Note
This is a community plugin, an external project maintained by its respective author. Community plugins are not part of FiftyOne core and may change independently. Please review each plugin’s documentation and license before use.
COCO4GUI Dataset Importer#
A specialized FiftyOne dataset importer for GUI interaction datasets that extends the standard COCO detection format to handle GUI-specific features and workflow sequences.
You can use this tool to create datasets in the COCO4GUI format.
Overview#
The COCO4GUI importer is designed to work with GUI annotation datasets that contain:
Interaction annotations with both bounding boxes and keypoints
GUI-specific categories like click, type, select, hover, drag, etc.

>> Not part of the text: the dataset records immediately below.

Compound & Symmetry & System & Functional & Remark & Result & experiment \\
\hline
BN & P$\bar{6}$m2 & +1.5% uniaxial strain along [0001] & SCAN+rVV10 & - & volume 8.9 Å^3/atom & unstrained BN (F-43m): volume 5.91 Å³/atom (diffraction) \\
YCo2Ag & P4/mmm & - & MACE-MPA-0 (machine-learned potential) & - & ΔH$_f$ 0.16 eV/atom & - \\
Sn2SeTe & Pmm2 & - & SCAN & - & volume 30.2 Å^3/atom & - \\
Sr$_2$ZrTiO$_6$ & Pm & - & DFT-r2SCAN & - & mean separation ⟨d⟩ between titanium and its 5 closest neighbors 1.934 Å; mean separation ⟨d⟩ between zirconium and its 5 closest neighbors 2.044 Å & - \\
AgCuAl$_4$ & P4/mcc & on the lattice of IrCuAl4 & DFT-PBEsol & - & density of states within about 0.4 eV of the Fermi energy 0.352 states/eV per atom & - \\
rutile WO2 & P42/mnm & +1% biaxial strain in the (100) plane, other dimensions held & revTPSS & - & density of states within about 0.2 eV of the Fermi energy 0.259 states/eV per atom & - \\
Ir$_4$Ni & R$\bar{3}$m & - & PET-OMat-S (machine-learned potential) & - & volume 13.9 Å^3/atom & - \\
Na$_2$SnF$_6$ & P$\bar{3}$1m & - & r2SCAN+D3(BJ)-ATM & - & volume 13.3 Å^3/atom & - \\
LaNi$_2$Mg & R$\bar{3}$m & on the lattice of LaNi2In & vdW-DF-C09 & - & density of states within about 0.2 eV of the Fermi energy 0.645 states/eV per atom; average Fermi velocity 3.447 10⁵ m/s & - \\
CdAlSbSe & R3m & - & revTPSS & - & calculated direct band gap 0.642 eV & - \\
CrB-type YCo & Cmcm & - & SevenNet-l3i5 (machine-learned potential) & - & lowest q = 0 optical phonon frequency ν$_{opt}$ (minus sign if imaginary) 85.71 cm⁻¹ & - \\
IrPd$_3$In$_4$ & P4/mmm & - & DFT-PBEsol & - & calculated energy gap 0.00 eV & - \\
SrCaZn$_2$Cl$_8$ & I$\bar{4}$ & - & DFT-HSE06 & - & ΔH$_f$ -1.95 eV/atom & - \\
Ga3Al4P3As4 & R3m & - & DFT-PBEsol & - & calculated direct band gap 1.123 eV & - \\
NaPt$_2$Se$_3$ & R$\bar{3}$m & - & DFT-PBEsol & doubtful: two programs disagree under PBEsol & direction-averaged lattice contribution to the thermal conductivity at 300 K 2.755 W/mK; orientation-averaged phonon thermal conductivity at 300 K for isotopically pure material 2.808 W/mK & - \\
ZnLa$_2$ & C2/c & - & AM05 & - & density of states within about 0.2 eV of the Fermi energy 1.214 states/eV per atom & - \\
MgZnGeO4 & Cmc21 & - & DFT-PBEsol & - & static dielectric constant κ 19.6 & - \\
Ca2Au3Ga & Pmm2 & - & DFT-r2SCAN & - & lowest q = 0 optical phonon frequency ν$_{opt}$ (minus sign if imaginary) 47.21 cm⁻¹ & - \\
CuGaSeS & I2$_1$2$_1$2$_1$ & - & PBE0+SOC & - & calculated energy gap 2.41 eV & CuGaSeS (I-42d): optical gap 1.92 eV (absorption) \\
TiWC & I4$_1$md & - & optB86b-vdW & - & volume 12.5 Å^3/atom & - \\
In2Ga4AsP3Sb2 & C2 & on the lattice of In2Al4AsP3Sb2 & DFT-r2SCAN & - & lowest q = 0 optical phonon frequency ν$_{opt}$ (minus sign if imaginary) 49.53 cm⁻¹ & - \\
LaAgIn$_5$ & P4/mmm & - & DFT-HSE06 & - & density of states within about 0.4 eV of the Fermi energy 0.353 states/eV per atom; modulus of rigidity (Hill average) 22.45 GPa; aggregate Young's modulus Y (VRH) 59.06 GPa; C$_{11}$ 92.94 GPa; C$_{12}$ 22.66 GPa; C$_{13}$ 40.05 GPa & - \\
Ga$_3$AlPAs$_3$ & Pmm2 & -0.75% uniaxial strain along [010] & DFT-PBEsol & - & lowest q = 0 optical phonon frequency ν$_{opt}$ (minus sign if imaginary) 66.65 cm⁻¹ & - \\
TiMoCu & P4/nmm & - & DFT-PBEsol & - & basal-plane resistivity scaling figure of merit (ρ$_{0λ}$) 9.794 10⁻¹⁶ Ω m²; ρλ along the c-axis 14.78 10⁻¹⁶ Ω m²; ν$_{VRH}$ 0.297; speed of sound (longitudinal, polycrystalline) 6.153 km s⁻¹; shear sound speed (polycrystalline) 3.305 km s⁻¹; θ$_D$ from elastic constants 453.9 K & - \\
CaTiPd$_2$ & P4/mmm & on the lattice of CaTiNi2 & DFT-r2SCAN & doubtful & average Fermi velocity 3.276 10⁵ m/s & - \\
Au$_4$BC & P4/mmm & - & DFT-HSE06 & - & density of states within about 0.2 eV of the Fermi energy 0.429 states/eV per atom & - \\
Ba$_3$InO & Pm$\bar{3}$m & +2% biaxial strain in the (001) plane & SevenNet-l3i5 (machine-learned potential) & - & strain-induced change in total energy 3.848 meV per atom; direction-averaged in-plane stress σ$_{ip}$ (positive for tension) 0.862 GPa & - \\
2H-CuGaO$_2$ & P6$_3$/mmc & - & DFT (LDA) & - & volume 10.8 Å^3/atom & CuGaO2 (R-3m): volume 11.32 Å³/atom (diffraction) \\
MgHgBeS$_3$ & Imm2 & -4.5% biaxial strain in the (001) plane & DFT-HSE06 & - & calculated direct band gap 2.498 eV; strain-induced change in total energy 22.75 meV per atom; direction-averaged in-plane stress σ$_{ip}$ (positive for tension) -4.160 GPa & - \\
Cu3PSe4 & P-43m & - & TM & - & ΔH$_f$ -0.01 eV/atom & - \\
Cd3Zn2Se3STe & Cm & - & r2SCAN+SOC & doubtful: it includes the strain energy of another functional's geometry & ΔH$_f$ -0.74 eV/atom & - \\
MgCuP & P4/nmm & - & r2SCANh & - & volume 14.9 Å^3/atom & - \\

Sequence information tracking user workflows and interaction chains
GUI metadata including application, platform, and timing information
Rich attributes for task descriptions, element information, and custom metadata
Key Features#
1. Dual Annotation Support#
Bounding boxes: For UI element regions
Keypoints: For precise interaction points (click locations, etc.)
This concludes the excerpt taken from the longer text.